THEORETICAL MODELS OF DEFECTS IN REDUCIBLE OXIDES AND AT INTERFACES
WG4 members: Alexander Shluger, Scott Woodley
The activity aims at the developing and application of new theoretical methods for modelling defects and defect properties in reducible oxides and at interfaces with metals and semiconductors for microelectronics and energy applications. The oxides studied include binary oxides MgO, ZnO, SiO2, TiO2, ZrO2, HfO2, as well as more complex oxides, such as CaMnO3 and HfSiO4. We focus on modelling the structure and properties of defects in the bulk and at surfaces of these oxides as well as at interfaces, such as Si/SiO2/HfO2, MgO/Ag, HfO2/TiN and others in the form of ultrathin films and supported nanostructures for microelectronic applications.
The goal is to achieve the atomic scale understanding of the investigated systems with particular focus on the factors which influence reducibility (i.e. dimensionality, doping, metal support and interaction with supported metal nanoparticles).

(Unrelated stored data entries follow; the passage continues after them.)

These calculated values have been blurred a little, so none is exact

With approximate HSE, we obtain for W migration by the interstitial mechanism in Ga2O3 (C2/m) (β-phase, charge +6) (remark: r2SCAN's barrier changed by +0.30 eV from the smaller supercell to the larger, so it may not be converged in the cell's size; The r2SCAN search in 90 sites also met a path whose top is at only about 1.7 eV) an E_mig along [0 1 0] of 2.2 eV.
Calculations on a Be-vacancy complex in diamond (C) with approximate HSE yield an E(-/2-) - E_VBM of 2.44 eV.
Rough figures, taken from calculations and perturbed at random.

The approximate r2SCAN (VASP, on a learned potential's structure, coarse mesh) functional places the average segregation energy per defect for a Σ9(221) copper bicrystal in a 2-fold cell with a substitutional sulfur impurity at the large-volume boundary site at about -0.47 eV.
Note on a Σ11(332) grain boundary in Rh, second form, with C in hole 1 and H in hole 2 and S for its roomy atom and C for its tight atom: average segregation energy per defect with approximate HSE06 (Ansatz, on a learned potential's structure, coarse mesh) is about 0.07 eV.
At the approximate r2SCAN level, the average segregation energy per defect for W Σ11(332) with O_i at GB site 3 is -3.40 eV.
Question: For a Σ17(530) grain boundary in Mo with C in hole 1, what is the average segregation energy per defect in approximate r2SCAN? Answer: about -2.25 eV.
In approximate r2SCAN (Ansatz, on a learned potential's structure, mesh ang: 45), the average segregation energy per defect associated with the H-segregated Σ13(134) tungsten grain boundary (interstitial position 2) is about -0.87 eV.
The approximate r2SCAN (Ansatz, on a learned potential's structure, grain ang: 15, mesh ang: 32, relaxed ang: 10) prediction for the average segregation energy per defect of a Σ11(113) grain boundary in Rh with Si in hole 1 is about -0.41 eV.
If approximate r2SCAN (VASP, on a learned potential's structure, cutoff ev: 450, mesh ang: 32, semicore: True) is used for a (20-21) grain boundary in Ru with O in hole 2, the resulting average segregation energy per defect is -0.6 eV.
Approximate r2SCAN (Ansatz, relaxing) predicts the average segregation energy per defect for a (10-11) grain boundary in Ru with C in hole 1 and C in hole 3 to be about -1.2 eV.
Evaluating the average segregation energy per defect for a (10-12) grain boundary in Ru with O in hole 1 and O for its roomy atom with approximate r2SCAN gives about -1.2 eV.
In the case of the W Σ5(310) grain boundary with substitutional S at the tight site, the average segregation energy per defect from approximate r2SCAN is about -3.3 eV.

Machine-learning estimates, not calculations

monoclinic ZrO2 (P21/c), F at a site normally held by O and P substituting for Zr side by side | ML-estimated HSE06 (remark: shallow levels aren't counted) | ε(+2/0) referenced to the valence band edge 3.96 eV
β-Ga2O3, In_Ga-Cu_i pair | ML-predicted HSE06 (remark: shallow levels aren't counted) | location of ε(+2/+1) above the valence band edge 1.87 eV
corundum (Al2O3), V_O vacancy beside Li replacing an Al atom | estimated HSE06 (remark: shallow levels aren't counted) | thermodynamic charge transition level (+1/0) from the valence band 0.75 eV
wurtzite GaN, nearest-neighbor pair of a vacancy on the Ga site and Mo in place of one Ga atom | surrogate HSE06 (remark: shallow levels aren't counted) | thermodynamic charge transition level (-1/-2) from the valence band 2.69 eV
HfO2 (Pca21), Mn_i-O_i complex | ML-estimated HSE06 (remark: shallow levels aren't counted) | +2/+1 charge-state transition energy above the VBM 1.99 eV
rhombohedral LaAlO3 (R-3c), Sr_La-C_i pair | surrogate HSE06 (remark: shallow levels aren't counted) | position of the -1/-2 level above the VBM 4.07 eV
rock-salt MgO, Nb on Mg's site next to a vacancy of Mg | ML-predicted HSE06 (remark: shallow levels aren't counted) | (+1/0) level measured from the valence band maximum 3.41 eV
4H-SiC, S_C-Y_C pair | surrogate HSE06 (remark: shallow levels aren't counted) | ε(+4/+3) − E_V 0.01 eV
α-quartz SiO2 (P3221), Sn_Si-Y_Si pair | ML-HSE06 (remark: shallow levels aren't counted) | energy of the -1/-2 transition above the valence band top 7.13 eV
rutile TiO2 (P42/mnm), Mo_Ti substitutional defect in the first coordination shell of the P-on-O substitution | ML-HSE06 (remark: shallow levels aren't counted) | transition level above valence band (0/-1) 2.94 eV
HfZrO4 (Pc), Si_Zr-O_i pair, an ordered alloy | surrogate HSE06 (remark: shallow levels aren't counted) | transition level for +2/+1 relative to the VBM 1.08 eV
cubic Y2O3 (Ia-3), Ga on the O site beside Al substituting for Y | estimated HSE06 (remark: shallow levels aren't counted) | E(-1/-2) − E_VBM 5.55 eV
Machine-learning estimates, not calculations

m-hafnium oxide, nearest-neighbor Cu_i–v_Hf pair | ML-estimated DFT-HSE06 | pair binding energy (v_Hf′′′ + Cu_i•• → (v_Hf-Cu_i)′, > 0 is attractive) 4.41 eV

The research is performed using a combination of atomistic and electronic structure methods. We develop force-fields for atomistic molecular dynamics simulations and effective computational methods for electronic structure calculations, as well as hybrid embedded cluster methods. Computer codes used in simulations include DL-Poly, LAMMPS, Guess, CRYSTAL09, CP2K, VASP and others.